-- WHAT IS NEEDED --
Using the passage on the 1957 AHSME circle problem, reply briefly to each item below.
(a) Which two diameters of circle $O$ are said to be perpendicular to each other?
(b) What is the size of $\angle AMB$ according to Solution 1?
(c) Which triangle does Solution 1 state to be similar to $\triangle APO$?

Difference between revisions of "1957 AHSME Problems/Problem 18"

Latest revision as of 09:53, 25 July 2024

Problem

Circle $O$ has diameters $AB$ and $CD$ perpendicular to each other. $AM$ is any chord intersecting $CD$ at $P$ . Then $AP\cdot AM$ is equal to:

$[asy] defaultpen(linewidth(.8pt)); unitsize(2cm); pair O = origin; pair A = (-1,0); pair B = (1,0); pair C = (0,1); pair D = (0,-1); pair M = dir(45); pair P = intersectionpoint(O--C,A--M); draw(Circle(O,1)); draw(A--B); draw(C--D); draw(A--M); label("$A$",A,W); label("$B$",B,E); label("$C$",C,N); label("$D$",D,S); label("$M$",M,NE); label("$O$",O,NE); label("$P$",P,NW);[/asy]$

$\textbf{(A)}\ AO\cdot OB \qquad \textbf{(B)}\ AO\cdot AB\qquad \\ \textbf{(C)}\ CP\cdot CD \qquad \textbf{(D)}\ CP\cdot PD\qquad \textbf{(E)}\ CO\cdot OP$

Solution 1

Draw $MB$ . Since $\angle AMB$ is inscribed on a diameter, $\angle AMB$ is $90^\circ$ . By AA Similarity, $\triangle APO \sim \triangle ABM$ . Setting up ratios, we get $\frac{AP}{AO}=\frac{AB}{AM}$ . Cross-multiplying, we get $AP\cdot AM = AO \cdot AB$ , so the answer is $\boxed{\textbf{(B)}}$ .

-- COLLECTED DATA --
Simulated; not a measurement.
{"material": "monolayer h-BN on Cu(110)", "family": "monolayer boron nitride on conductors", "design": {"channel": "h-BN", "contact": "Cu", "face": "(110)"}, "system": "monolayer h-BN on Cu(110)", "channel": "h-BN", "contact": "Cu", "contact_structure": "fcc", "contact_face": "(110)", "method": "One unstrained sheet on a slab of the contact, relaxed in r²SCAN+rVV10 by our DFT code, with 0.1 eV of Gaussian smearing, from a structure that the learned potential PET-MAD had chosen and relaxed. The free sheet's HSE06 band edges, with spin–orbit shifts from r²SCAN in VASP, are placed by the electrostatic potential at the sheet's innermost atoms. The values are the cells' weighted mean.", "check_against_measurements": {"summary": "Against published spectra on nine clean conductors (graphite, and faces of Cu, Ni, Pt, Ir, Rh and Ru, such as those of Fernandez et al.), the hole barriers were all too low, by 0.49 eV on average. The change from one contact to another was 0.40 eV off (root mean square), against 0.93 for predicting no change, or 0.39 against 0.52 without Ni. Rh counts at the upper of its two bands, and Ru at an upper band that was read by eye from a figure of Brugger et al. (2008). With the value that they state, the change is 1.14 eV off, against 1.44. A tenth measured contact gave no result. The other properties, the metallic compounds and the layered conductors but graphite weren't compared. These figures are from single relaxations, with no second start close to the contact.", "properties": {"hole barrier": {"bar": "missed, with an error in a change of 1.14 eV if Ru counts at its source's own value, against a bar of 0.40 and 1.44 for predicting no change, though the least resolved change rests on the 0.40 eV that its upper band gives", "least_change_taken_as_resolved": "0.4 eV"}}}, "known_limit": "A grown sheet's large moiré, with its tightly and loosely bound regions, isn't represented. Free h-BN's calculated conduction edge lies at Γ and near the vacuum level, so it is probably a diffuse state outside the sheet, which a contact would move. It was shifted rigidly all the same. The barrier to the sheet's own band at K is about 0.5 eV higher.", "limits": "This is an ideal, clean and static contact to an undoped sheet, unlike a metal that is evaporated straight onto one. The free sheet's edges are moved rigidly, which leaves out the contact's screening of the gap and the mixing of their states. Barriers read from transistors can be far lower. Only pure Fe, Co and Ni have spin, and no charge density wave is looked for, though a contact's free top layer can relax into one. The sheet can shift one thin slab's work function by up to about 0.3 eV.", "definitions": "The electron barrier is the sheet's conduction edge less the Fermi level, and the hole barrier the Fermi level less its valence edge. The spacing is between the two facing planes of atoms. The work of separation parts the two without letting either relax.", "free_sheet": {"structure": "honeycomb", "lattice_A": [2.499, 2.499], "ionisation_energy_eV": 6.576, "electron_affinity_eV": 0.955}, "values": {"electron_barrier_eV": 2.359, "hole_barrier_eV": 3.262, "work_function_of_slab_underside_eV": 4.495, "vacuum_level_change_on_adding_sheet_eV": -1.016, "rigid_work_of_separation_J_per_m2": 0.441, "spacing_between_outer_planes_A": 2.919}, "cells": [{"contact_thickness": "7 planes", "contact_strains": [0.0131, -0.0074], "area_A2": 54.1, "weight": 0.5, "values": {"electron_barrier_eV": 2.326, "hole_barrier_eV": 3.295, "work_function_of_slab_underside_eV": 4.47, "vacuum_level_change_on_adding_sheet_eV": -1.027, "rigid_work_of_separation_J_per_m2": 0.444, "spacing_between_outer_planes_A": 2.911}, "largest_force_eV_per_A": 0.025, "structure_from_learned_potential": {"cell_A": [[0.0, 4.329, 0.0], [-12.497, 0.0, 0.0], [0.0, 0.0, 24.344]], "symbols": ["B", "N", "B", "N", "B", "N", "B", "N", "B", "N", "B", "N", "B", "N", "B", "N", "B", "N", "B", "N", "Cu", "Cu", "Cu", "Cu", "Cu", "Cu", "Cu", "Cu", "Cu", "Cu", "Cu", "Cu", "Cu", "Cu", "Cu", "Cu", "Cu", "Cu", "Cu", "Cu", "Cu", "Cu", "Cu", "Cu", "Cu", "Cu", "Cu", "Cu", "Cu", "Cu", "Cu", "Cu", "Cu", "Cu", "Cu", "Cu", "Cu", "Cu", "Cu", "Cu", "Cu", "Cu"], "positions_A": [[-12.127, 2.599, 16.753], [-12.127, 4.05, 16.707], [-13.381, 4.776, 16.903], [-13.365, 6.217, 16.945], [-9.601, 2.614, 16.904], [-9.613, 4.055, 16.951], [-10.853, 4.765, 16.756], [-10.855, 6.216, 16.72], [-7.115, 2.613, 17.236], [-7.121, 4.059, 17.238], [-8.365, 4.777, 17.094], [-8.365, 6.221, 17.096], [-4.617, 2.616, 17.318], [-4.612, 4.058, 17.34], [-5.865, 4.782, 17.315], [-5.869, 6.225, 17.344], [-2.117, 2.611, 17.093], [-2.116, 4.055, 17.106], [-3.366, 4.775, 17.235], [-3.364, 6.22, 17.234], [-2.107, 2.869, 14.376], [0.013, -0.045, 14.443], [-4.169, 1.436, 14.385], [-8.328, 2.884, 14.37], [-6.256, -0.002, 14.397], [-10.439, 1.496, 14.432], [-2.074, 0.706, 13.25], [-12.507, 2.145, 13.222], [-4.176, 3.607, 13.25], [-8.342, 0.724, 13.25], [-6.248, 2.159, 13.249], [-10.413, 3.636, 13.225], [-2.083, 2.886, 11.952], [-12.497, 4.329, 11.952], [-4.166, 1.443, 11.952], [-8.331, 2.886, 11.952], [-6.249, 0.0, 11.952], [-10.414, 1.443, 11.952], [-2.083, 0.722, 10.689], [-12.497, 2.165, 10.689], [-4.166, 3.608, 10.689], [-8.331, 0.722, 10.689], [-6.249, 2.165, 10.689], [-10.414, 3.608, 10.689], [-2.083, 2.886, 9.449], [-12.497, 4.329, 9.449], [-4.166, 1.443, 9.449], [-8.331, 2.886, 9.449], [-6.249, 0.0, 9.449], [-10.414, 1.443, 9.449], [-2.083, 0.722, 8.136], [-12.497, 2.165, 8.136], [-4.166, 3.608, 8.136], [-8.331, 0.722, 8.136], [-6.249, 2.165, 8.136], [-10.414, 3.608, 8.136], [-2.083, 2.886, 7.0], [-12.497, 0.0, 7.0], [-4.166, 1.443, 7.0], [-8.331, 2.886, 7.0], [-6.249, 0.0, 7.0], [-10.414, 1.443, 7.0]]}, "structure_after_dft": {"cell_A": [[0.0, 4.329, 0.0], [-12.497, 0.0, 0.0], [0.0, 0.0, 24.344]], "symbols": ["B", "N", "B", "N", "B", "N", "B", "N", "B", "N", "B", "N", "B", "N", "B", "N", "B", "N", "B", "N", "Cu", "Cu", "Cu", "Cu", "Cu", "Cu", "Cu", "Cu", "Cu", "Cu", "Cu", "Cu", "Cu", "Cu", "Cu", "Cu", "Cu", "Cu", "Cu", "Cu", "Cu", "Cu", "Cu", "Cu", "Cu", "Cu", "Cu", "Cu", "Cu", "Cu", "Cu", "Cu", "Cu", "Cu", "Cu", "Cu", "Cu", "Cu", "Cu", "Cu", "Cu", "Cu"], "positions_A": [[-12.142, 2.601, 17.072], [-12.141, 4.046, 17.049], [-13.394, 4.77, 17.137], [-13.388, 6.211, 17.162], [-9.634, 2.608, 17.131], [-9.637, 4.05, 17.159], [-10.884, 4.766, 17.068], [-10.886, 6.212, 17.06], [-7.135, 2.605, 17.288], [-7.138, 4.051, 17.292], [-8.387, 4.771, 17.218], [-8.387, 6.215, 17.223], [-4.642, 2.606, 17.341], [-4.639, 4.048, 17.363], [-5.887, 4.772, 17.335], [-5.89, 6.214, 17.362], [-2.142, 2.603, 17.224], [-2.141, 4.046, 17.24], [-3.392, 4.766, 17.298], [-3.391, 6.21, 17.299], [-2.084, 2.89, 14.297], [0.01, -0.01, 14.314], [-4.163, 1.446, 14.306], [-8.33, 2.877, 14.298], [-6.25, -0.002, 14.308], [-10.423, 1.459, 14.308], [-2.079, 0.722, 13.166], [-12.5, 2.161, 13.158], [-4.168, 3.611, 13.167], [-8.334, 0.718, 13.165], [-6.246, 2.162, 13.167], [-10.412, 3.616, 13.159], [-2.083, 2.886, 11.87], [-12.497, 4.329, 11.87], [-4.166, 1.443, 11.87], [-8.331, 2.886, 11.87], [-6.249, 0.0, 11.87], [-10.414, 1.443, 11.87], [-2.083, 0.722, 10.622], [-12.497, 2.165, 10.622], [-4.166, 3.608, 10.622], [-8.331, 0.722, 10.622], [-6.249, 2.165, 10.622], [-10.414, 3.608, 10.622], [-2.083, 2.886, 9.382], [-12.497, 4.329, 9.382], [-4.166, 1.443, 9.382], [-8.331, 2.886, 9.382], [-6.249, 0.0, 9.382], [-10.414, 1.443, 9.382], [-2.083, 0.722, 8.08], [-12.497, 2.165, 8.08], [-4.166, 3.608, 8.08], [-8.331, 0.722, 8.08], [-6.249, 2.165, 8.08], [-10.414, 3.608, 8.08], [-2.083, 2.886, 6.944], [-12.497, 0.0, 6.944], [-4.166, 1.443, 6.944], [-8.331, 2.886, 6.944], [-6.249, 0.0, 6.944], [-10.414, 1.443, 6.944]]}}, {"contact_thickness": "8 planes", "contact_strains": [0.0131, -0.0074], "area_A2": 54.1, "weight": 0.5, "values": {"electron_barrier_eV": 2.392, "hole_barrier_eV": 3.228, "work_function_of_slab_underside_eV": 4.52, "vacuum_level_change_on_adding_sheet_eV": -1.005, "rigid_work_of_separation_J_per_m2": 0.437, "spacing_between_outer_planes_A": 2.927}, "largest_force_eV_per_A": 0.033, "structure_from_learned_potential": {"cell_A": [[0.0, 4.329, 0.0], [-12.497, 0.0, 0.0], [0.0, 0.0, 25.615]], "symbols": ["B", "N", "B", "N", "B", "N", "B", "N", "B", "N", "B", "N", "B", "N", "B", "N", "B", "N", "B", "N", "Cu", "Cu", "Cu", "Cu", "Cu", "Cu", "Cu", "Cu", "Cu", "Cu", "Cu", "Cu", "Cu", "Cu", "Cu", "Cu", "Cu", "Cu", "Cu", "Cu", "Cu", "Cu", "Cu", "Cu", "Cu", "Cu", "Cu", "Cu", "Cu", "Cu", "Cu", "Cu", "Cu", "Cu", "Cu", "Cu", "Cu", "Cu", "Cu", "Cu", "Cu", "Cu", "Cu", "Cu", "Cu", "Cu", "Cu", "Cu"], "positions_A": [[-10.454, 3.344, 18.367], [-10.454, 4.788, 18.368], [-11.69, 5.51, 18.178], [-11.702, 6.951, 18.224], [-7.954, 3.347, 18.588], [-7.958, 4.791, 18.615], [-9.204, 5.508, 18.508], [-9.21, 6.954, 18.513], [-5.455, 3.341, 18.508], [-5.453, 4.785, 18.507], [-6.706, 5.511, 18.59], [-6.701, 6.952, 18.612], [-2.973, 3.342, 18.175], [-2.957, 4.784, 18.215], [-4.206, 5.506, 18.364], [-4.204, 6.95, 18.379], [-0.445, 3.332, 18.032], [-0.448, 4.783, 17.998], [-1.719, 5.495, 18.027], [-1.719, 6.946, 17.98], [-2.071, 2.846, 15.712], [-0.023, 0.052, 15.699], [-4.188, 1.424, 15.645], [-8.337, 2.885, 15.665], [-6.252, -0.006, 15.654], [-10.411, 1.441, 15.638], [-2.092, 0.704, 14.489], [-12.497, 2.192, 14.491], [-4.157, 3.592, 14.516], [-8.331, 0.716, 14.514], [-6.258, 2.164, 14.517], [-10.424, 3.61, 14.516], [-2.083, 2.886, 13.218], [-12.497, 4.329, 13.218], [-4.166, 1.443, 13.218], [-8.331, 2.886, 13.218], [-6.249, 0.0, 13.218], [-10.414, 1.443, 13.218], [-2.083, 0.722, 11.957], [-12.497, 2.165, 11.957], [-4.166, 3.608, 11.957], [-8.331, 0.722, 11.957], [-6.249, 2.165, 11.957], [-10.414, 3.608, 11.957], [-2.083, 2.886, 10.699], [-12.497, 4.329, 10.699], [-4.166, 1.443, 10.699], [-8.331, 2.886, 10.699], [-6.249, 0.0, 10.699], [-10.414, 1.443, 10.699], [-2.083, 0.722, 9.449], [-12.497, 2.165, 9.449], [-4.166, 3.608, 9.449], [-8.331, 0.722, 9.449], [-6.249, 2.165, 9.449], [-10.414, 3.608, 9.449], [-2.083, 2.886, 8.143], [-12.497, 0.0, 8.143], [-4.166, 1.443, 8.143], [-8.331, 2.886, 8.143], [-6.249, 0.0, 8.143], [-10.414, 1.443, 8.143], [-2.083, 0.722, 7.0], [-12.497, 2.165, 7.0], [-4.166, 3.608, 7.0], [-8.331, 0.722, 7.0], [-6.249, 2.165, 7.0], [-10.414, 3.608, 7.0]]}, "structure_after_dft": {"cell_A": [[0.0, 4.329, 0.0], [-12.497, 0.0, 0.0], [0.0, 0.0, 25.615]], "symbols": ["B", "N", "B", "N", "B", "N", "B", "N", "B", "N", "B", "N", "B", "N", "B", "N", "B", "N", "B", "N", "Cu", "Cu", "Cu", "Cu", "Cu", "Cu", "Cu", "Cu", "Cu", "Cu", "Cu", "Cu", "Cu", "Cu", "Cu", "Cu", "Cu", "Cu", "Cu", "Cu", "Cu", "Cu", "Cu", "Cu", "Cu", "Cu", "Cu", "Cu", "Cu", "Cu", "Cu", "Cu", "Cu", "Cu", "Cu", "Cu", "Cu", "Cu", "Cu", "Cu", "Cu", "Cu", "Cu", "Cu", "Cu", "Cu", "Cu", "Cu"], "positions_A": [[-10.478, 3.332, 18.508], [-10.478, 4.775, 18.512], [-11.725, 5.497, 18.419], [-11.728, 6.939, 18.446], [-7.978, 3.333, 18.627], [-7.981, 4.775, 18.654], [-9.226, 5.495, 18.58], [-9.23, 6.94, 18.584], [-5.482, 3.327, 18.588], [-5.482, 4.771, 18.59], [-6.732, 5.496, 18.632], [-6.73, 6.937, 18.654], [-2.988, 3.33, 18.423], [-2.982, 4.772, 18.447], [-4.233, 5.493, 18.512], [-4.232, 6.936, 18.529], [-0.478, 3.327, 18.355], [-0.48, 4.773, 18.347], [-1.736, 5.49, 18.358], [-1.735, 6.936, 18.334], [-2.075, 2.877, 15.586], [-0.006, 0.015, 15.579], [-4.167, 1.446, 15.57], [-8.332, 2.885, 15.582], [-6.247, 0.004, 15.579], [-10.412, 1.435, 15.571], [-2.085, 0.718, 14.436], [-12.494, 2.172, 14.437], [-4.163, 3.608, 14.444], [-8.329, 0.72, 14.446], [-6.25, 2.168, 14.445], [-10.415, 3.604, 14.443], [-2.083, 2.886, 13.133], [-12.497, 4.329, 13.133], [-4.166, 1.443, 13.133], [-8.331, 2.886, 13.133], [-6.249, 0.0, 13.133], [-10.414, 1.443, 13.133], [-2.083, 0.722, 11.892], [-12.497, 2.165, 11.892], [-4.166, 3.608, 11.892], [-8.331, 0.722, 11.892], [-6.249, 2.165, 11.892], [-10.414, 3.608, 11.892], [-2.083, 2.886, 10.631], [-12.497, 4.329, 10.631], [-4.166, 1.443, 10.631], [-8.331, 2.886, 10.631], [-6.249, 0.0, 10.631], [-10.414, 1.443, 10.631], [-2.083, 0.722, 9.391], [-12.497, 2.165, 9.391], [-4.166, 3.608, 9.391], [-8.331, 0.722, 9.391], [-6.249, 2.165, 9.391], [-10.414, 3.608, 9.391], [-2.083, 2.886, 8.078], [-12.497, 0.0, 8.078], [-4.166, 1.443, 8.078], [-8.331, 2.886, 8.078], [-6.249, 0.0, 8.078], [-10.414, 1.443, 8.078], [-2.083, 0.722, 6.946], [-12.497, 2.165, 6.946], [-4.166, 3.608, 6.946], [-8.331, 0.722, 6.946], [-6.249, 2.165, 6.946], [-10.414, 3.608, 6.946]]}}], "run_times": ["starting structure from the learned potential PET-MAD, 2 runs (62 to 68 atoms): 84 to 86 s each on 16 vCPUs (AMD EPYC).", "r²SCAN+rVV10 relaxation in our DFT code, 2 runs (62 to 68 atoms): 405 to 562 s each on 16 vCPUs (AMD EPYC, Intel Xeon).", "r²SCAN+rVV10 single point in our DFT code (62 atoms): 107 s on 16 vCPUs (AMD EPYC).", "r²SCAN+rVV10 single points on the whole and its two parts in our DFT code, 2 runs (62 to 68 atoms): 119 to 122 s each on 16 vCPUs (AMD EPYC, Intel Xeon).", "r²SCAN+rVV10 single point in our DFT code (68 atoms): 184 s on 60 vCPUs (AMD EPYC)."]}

-- WRITTEN RESPONSE --
(a) $AB$ and $CD$
(b) $90^\circ$
(c) $\triangle ABM$